With the dust I have dealt with (often riding in packs- ds/offroad) I would never choose anything but foam.
 
everytime you clean a filter you damage it. be it pleated, foam etc.
foam is more resillient and lasts longer, but, they do breakdown from use.
pleated one's are junk after the first cleaning- it's a bogus design. we've done studies here on them and they are high priced junk. dealers are instructed to tell customer this. they can even jeapordise your engine coverage. we have TSB's and SN's on these products. your engine, use what ya want but i absolutely do not recomend pleated gause/wire filters.
 
yep- when a pleated paper filter gets dirty, toss it. leave them K/N etc ones be. the grit on the street and sandy area's is silica based, super hard stuff. gause/wire filters dont stop it. here's a sample of what im refering to from the auto side. applies to bikes too....

SN 4/2005:

Cold Air Intake Systems and Low-Restriction Air Filters:
A Word to the Wise
Cold air intake systems and low-restriction air
filters are hot aftermarket accessories. Popular
among the import tuner crowd, these items may
improve engine performance by letting the
engine breathe more deeply, reducing the intake
air temperature, and cutting down on weight. And
for that all-important sound when you wind up
the engine, cold air intake systems help produce a
deep, throaty tone.
Stock air intake systems are designed to clean the
intake air, minimize intake noise, and keep water
from getting into the intake tract, all the while
putting out the most horsepower and torque.
Although cold air intake systems and lowrestriction
air filters kick up engine performance a
notch,
they also have their dark side.
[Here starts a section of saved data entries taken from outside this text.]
Estimates for ideal, clean interfaces

Task: estimate the ML-predicted r²SCAN+rVV10 result for Si2CN4(100) with a TiNiSn(110) overlayer.
Answer: work of separation per unit area 1.69 J m-2

Q: What does ML-predicted r²SCAN+rVV10 give for Sr2Ge(001) with a Nd(0001) overlayer (remark: this method failed a lab check: work of separation)?
A: The work of separation per unit area is 1.11 J m-2.

Task: estimate the ML-predicted r²SCAN+rVV10 result for Fm-3m TaN(100) on Pm-3m MgPd(110).
Answer: work of separation per unit area 2.05 J m-2

Q: What does ML-predicted r²SCAN+rVV10 give for CuCrO2(1-102) with a TiNiSn(110) overlayer?
A: The work of separation per unit area is 1.79 J m-2.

Surrogate-model predictions

Formula & Symmetry & System & Method & Remark & (−/0) level relative to the valence band maximum [eV] \\
\hline
3C-SiC & F-43m & B on C's site next to Be on Si's site & estimated HSE & shallow levels aren't counted & 0.56 \\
Estimated by a model fitted to DFT

ML-HSE06 run on 4H-SiC, substitutional Sc on the Si site adjacent to a single H interstitial finished: energy released by the reaction Sc_Si(-1) + H_i(-1) → Sc_Si–H_i(-2) = -0.02 eV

Machine-learning estimates, not calculations

theta-Al2O3, first-neighbour pair formed by a single Hf atom replacing Al and Fe on the Al sublattice by ML-estimated HSE06 (remark: shallow levels aren't counted) => E(+2/+1) − E_VBM 0.29 eV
None of the values below was calculated or measured; each is a machine-learned estimate of what the named method would yield. Some random noise has been added.

In ML-predicted HSE, the total binding energy (fully separated minus clustered, neutral charge states throughout) associated with a dopant-vacancy complex of composition BAlV in α-germanium is 0.9 eV.
Density functional theory with ML-predicted r²SCAN puts the segregation energy (minimum dopant energy over interface sites minus its energy within the semiconductor) for the Ti interstitial at the interface between Pb (fcc) and Si (111) (remark: an idealized interface) at -1.1 eV.
For a system consisting of interstitial Ti next to interstitial vanadium in rutile GeO2 (P42/mnm), the ML-predicted HSE binding energy (positive if they attract) (between neutral defects) is about 0.46 eV.
For Co on Si's site next to P on Ge's site in zinc-blende SiGe (F-43m, an ordered alloy), the E$_{bind}$ (neutral defects, > 0 is attractive) expected from ML-predicted HSE is 1.90 eV.
[ML-predicted r2SCAN+rVV10] The relaxed work of adhesion for RuAl (110) on Mg-terminated KMgF3 (001) with S at a coverage of 0.44 ML trapped beneath the film (remark: this method failed a lab check: a work of adhesion's change between two substrates) is 0.4 J m⁻².
Our ML-predicted r²SCAN estimate of the interface segregation energy (referenced to the dopant inside the semiconductor, negative if the best interface site attracts it) for H at an interstitial site at the junction of Er5Si3 and Ge (111) (remark: an idealized interface) is about -2.4 eV.
For the binding energy Eb (neutral defects, isolated defects minus complex) of Pdᵢ-Wᵢ in diamond-cubic Ge (Fd3̄m, #227), ML-predicted HSE yields about 1.0 eV.
This section concerns the S_O-Mn_Sc associate in cubic scandia (No. 206), whose pairing energy for neutral pair from neutral constituents (positive if bound) in ML-predicted HSE is about 1.2 eV.
Our ML-predicted HSE estimate of the neutral-state binding energy for single-layer MoTe2 with Co on the Te sublattice sitting right next to the B adatom is 1.5 eV.
The ML-predicted r²SCAN functional places the solute segregation energy (energy with the dopant at its preferred interface site less that with it in the semiconductor) for Ta at an interstitial site at an interface site in the Os/Si (111) stack (remark: an idealized interface) at about -2.9 eV.
For the Co (0001)-on-La2O3 (0001) interface carrying N at a dose of 1.2e15 cm^-2 (remark: not checked against measurements), the work of adhesion (energy per area to part the interface into relaxed surfaces, leaving the impurity where the energy is lower) expected from ML-predicted r²SCAN is 0.8 J m⁻².
For Sb on Sc's site next to interstitial Au in cubic Sc2O3 (Ia-3), we find the ML-predicted HSE pair binding energy (neutral pair from neutral constituents, energy cost of separating the pair) to be about 3.65 eV.
At the ML-predicted HSE level, the binding energy of the complex (> 0 is attractive) for neutral defects for a pair made of Ti replacing In and a Ti interstitial defect (Ti_In–Ti_i) in bixbyite indium oxide (Ia-3, #206) is -0.3 eV.
Within the ML-predicted HSE approximation, the complex binding energy (neutral pair from neutral constituents, positive if bound) for a vacancy of Cd next to Ca on Cd's site in zinc-blende CdTe (F-43m) takes the value 0.4 eV.
The sequential binding energy (energy with which the preformed neutral cluster holds one further neutral interstitial) obtained with ML-predicted HSE for the defect in diamond-cubic Ge (Fd-3m, #227) made by adding an interstitial Ta atom to the Bi3V complex is 1.44 eV.

Machine-learning estimates, not calculations

Task: estimate the ML-estimated DFT-HSE06 result for Fe interstitial migration in HfO₂ (space group Pca2₁, No. 29) (polar orthorhombic, 2+ charge state).
Answer: migration barrier 2.79 eV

Source of all values: a machine-learned model estimating the named method's output, not calculations or measurements. Some random noise has been added.

If you need the work of separation (relaxed separated slabs minus the joined interface, per unit area, with the impurity on its preferred side) for Cr (110) on rock salt-structured TaN (001) with an amount of N equivalent to 1/2 ML between them (remark: not checked against measurements), ML-estimated r2SCAN meta-GGA gives about 3.4 J m-2.
Result for a pair of adjacent defects in 1L MoSe2 comprising Li at a site normally held by Mo and a single Ru adatom (remark: all defects neutral), ML-estimated HSE06 hybrid DFT level, binding energy: about 3.98 eV.
With exchange and correlation described by ML-estimated r2SCAN+rVV10, the separation energy per unit area (after relaxation, impurity kept on the side that minimizes the energy) for an overlayer of Ag (111) on Si-terminated V3Si (111) with 12.4 C atoms per square nanometre at the buried interface (remark: this method has passed no lab check, and failed one on pairs that react) is 1.3 J m-2.
Question: For the As-on-Si substitution in the interfacial region of CuAl/Si (001) (remark: an idealized interface), what is the segregation energy (negative when the best interface site is more stable than a site inside the semiconductor) in ML-estimated r2SCAN meta-GGA? Answer: -0.8 eV.
For a complex of a carbon dopant on an oxygen site and an aluminum self-interstitial (C_O–Al_i) in alpha-Al2O3, the ML-estimated HSE06 hybrid DFT binding energy (positive if they attract) (between neutral defects) is about 7.11 eV.
At the ML-estimated HSE06 hybrid DFT level, the complex binding energy for neutral pair from neutral constituents (energy released on pairing) for a missing gallium atom neighboring a niobium interstitial defect in GaP is about 5.1 eV.
Estimated by a model fitted to DFT

formula & theory & remark & work of separation [J/m²] \\
\hline
F-43m NiMnSb(110) on Pm-3m VIr3(100) & ML-predicted r2SCAN+rVV10 & - & 4.06 \\
Ce(111)/Ti-terminated Mn5Si3-type Ti$_5$Si$_3$(10$\bar{1}$1) stack & ML-predicted r2SCAN+rVV10 & this method has passed no lab check, and failed one on pairs that react & 2.84 \\
Fm$\bar{3}$m LiBr(100)/I$\bar{4}$ ZnGa$_2$Te$_4$(001) interface & ML-predicted r2SCAN+rVV10 & - & 0.27 \\
Fm-3m Al(111) on R-3m CuRhO2(10-11) & ML-predicted r2SCAN+rVV10 & this method failed a lab check: work of separation & 3.07 \\
I4/mcm Ta$_2$B(211)/I4/mmm Ba$_2$SnO$_4$(001) interface & ML-predicted r2SCAN+rVV10 & this method failed a lab check: work of separation & 1.28 \\
Pbcn FeAl$_3$Si$_2$(001)/P6/mmm NdGa$_2$(10$\bar{1}$2) interface & ML-predicted r2SCAN+rVV10 & - & 2.69 \\
Pm-3m Ni3Ge(111) on Im-3m Li(111) & ML-predicted r2SCAN+rVV10 & - & 2.15 \\
P6$_3$/mmc Zr(10$\bar{1}$1)/P$\bar{3}$m1 Sc$_2$C(01$\bar{1}$1) interface & ML-predicted r2SCAN+rVV10 & - & 2.7 \\
Pnma BaI$_2$(100)/I$\bar{4}$2m Cu$_2$WS$_4$(001) interface & ML-predicted r2SCAN+rVV10 & - & 0.19 \\
Fm$\bar{3}$m Cu(110)/Cmcm YGe$_3$(021) interface & ML-predicted r2SCAN+rVV10 & - & 2.58 \\
P6$_4$22 TaSi$_2$(10$\bar{1}$0)/P$\bar{3}$1m Ta$_2$N(0001) interface & ML-predicted r2SCAN+rVV10 & - & 4.47 \\
F$\bar{4}$3m YNiBi(100)/F$\bar{4}$3m TmNiSb(110) interface & ML-predicted r2SCAN+rVV10 & - & 2.07 \\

Rough figures, taken from calculations and perturbed at random

compound; space group; system; functional; remark; binding energy of the neutral pair [eV]
4H-SiC; P63mc; complex of substitutional C on the Si sublattice and S on the C site; approximate HSE06; C_Si–S_C can rearrange into a lower defect; 2.5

Surrogate-model predictions

| Compound | Functional | Remark | W_sep [J/m2] |
|---|---|---|---|
| CrSb(10-10)/KZnF3(110) interface | surrogate r2SCAN+rVV10 | this method failed a lab check: work of separation | 0.71 |
| Fm-3m CoSi2(110) on P-4m2 InGaSb2(100) [zincblende (110)] | surrogate r2SCAN+rVV10 | this method failed a lab check: work of separation | 1.57 |
| Ti2O(01-11)/MnPt(001) interface | surrogate r2SCAN+rVV10 | - | 3.39 |
| CoAl(110)/β-MoTe2(001) interface | surrogate r2SCAN+rVV10 | - | 1.12 |
| LiPb(11-20)/Nb5Si3(110) interface | surrogate r2SCAN+rVV10 | - | 2.16 |
| P63/mmc Ru(10-10) on R-3m RbTmO2(10-14) | surrogate r2SCAN+rVV10 | this method failed a lab check: work of separation | 1.32 |
| KMgH3(110)/YScO3(001) interface | surrogate r2SCAN+rVV10 | - | 1.98 |
| TiAl(110)/NdZn(100) interface | surrogate r2SCAN+rVV10 | - | 2.6 |
| NiSi(111)/AuSn(0001) interface | surrogate r2SCAN+rVV10 | - | 2.54 |
| LiZn(111)/KInTe2(100) interface | surrogate r2SCAN+rVV10 | this method failed a lab check: work of separation | 0.74 |
| R-3m NaN3(01-12) on Fm-3m RbF(100) | surrogate r2SCAN+rVV10 | - | 0.24 |
| ThNi2(10-10)/hexagonal NbN(10-10) interface | surrogate r2SCAN+rVV10 | - | 3.24 |
| Pm-3m HoTl(110) on P2/c Lu2WO6(100) | surrogate r2SCAN+rVV10 | this method failed a lab check: work of separation | 1.96 |
| Ta2C(0001)/LaMg3(110) interface | surrogate r2SCAN+rVV10 | - | 3.06 |
| Ti2GaN(0001)/NaRhO2(0001) interface | surrogate r2SCAN+rVV10 | this method failed a lab check: work of separation | 1.04 |
| HfSiS(001)/TiSi2(001) (Cmcm) interface | surrogate r2SCAN+rVV10 | - | 0.77 |
| LaRh2(111)/CaSc2O4(100) interface | surrogate r2SCAN+rVV10 | this method failed a lab check: work of separation | 1.45 |
| Cr5B3(001)/CaMg2As2(0001) interface | surrogate r2SCAN+rVV10 | this method failed a lab check: work of separation | 2.13 |
| SrUO4(01-12)/BaO2(001) interface | surrogate r2SCAN+rVV10 | - | 0.49 |
| CuAlS2(110)/cubic BN(110) interface | surrogate r2SCAN+rVV10 | - | 0.94 |
| ZrN(100)/CaF2(111) interface | surrogate r2SCAN+rVV10 | this method failed a lab check: work of separation | 1.01 |
| ScSe(100)/LaBi(100) interface | surrogate r2SCAN+rVV10 | - | 0.5 |
| interface between Pt3Sn(111) and graphite-type C(0001) | surrogate r2SCAN+rVV10 | this method failed its lab check | 0.44 |
| Pm-3n Nb3Au(110) on P4/mbm KAlF4(001) | surrogate r2SCAN+rVV10 | this method failed a lab check: work of separation | 0.35 |
| CaAg(010)/CaCd2Sb2(01-11) interface | surrogate r2SCAN+rVV10 | this method failed a lab check: work of separation | 1.33 |
| F-43m AlAs(111)B on P-3m1 CaZn2P2(0001) | surrogate r2SCAN+rVV10 | - | 1.39 |
| Pm-3m LaPd3(111) on P42/ncm AuI(001) | surrogate r2SCAN+rVV10 | this method failed a lab check: work of separation | 0.86 |
| CaMg2Bi2(10-11)/K2S(111) interface | surrogate r2SCAN+rVV10 | - | 0.45 |
| Im-3m Nb(100) on Fm-3m Ag(111) | surrogate r2SCAN+rVV10 | - | 2.65 |
| Zr2Si(211)/ZrSi2(021) interface | surrogate r2SCAN+rVV10 | - | 3.08 |
| NdHg(100)/Tm(10-10) interface | surrogate r2SCAN+rVV10 | - | 2.21 |
| Pm-3m NbRh3(100) on I4/mmm Sr2TiO4(001) | surrogate r2SCAN+rVV10 | this method failed a lab check: work of separation | 2.33 |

They can
really mess up the engine, and that’s not covered
by warranty!
With cold air intake systems, you run the risk of
engine damage from hydrolocking if you drive in
wet weather or plow through standing water.
These systems are usually designed to draw air
from the bottom of the engine compartment or
from the front of the radiator where the air is cold
and dense. The air filter used in these systems
doesn’t sit in an air box, so water that gets sucked
into the filter gets sucked right into the engine.
When enough water gets into the engine, the
piston can’t fully compress the air/fuel mixture
(water doesn’t compress) so it stops before
reaching top dead center (TDC). Even though the
piston stops, the crankshaft just keeps turning
from inertia. As a result, the connecting rod bends
and gets shorter. With each compression and
power stroke, the connecting rod flexes until it
eventually fails from metal fatigue.
With low-restriction air filters, you run the risk of
premature engine wear and contamination. Some
of these filters just don’t work as well as stock air
filters do. Microscopic debris can get past the
filter, causing premature wear of the pistons,
piston rings, cylinders, and valves. It can also foul
up the throttle body and the components of the
intake manifold runner control (IMRC), intake
manifold tuning (IMT), and idle air control (IAC)
systems.
So what’s the bottom line here? Tell your
customers they’re taking a really big risk if they
run the vehicle with a cold air intake system or a
low-restriction air filter. Engine damage caused by
these items isn’t covered by warranty, and that
could take a big bite out of their pocketbook.
 
They are great for street bikes and cars and then you toss them and put another one in.

(Responding to shorter qoute) The jury is definately fully in. Thanks for all the info. I think i will change back sooner than latter. Glad i offered some bad advise. Guess we can put this one to rest.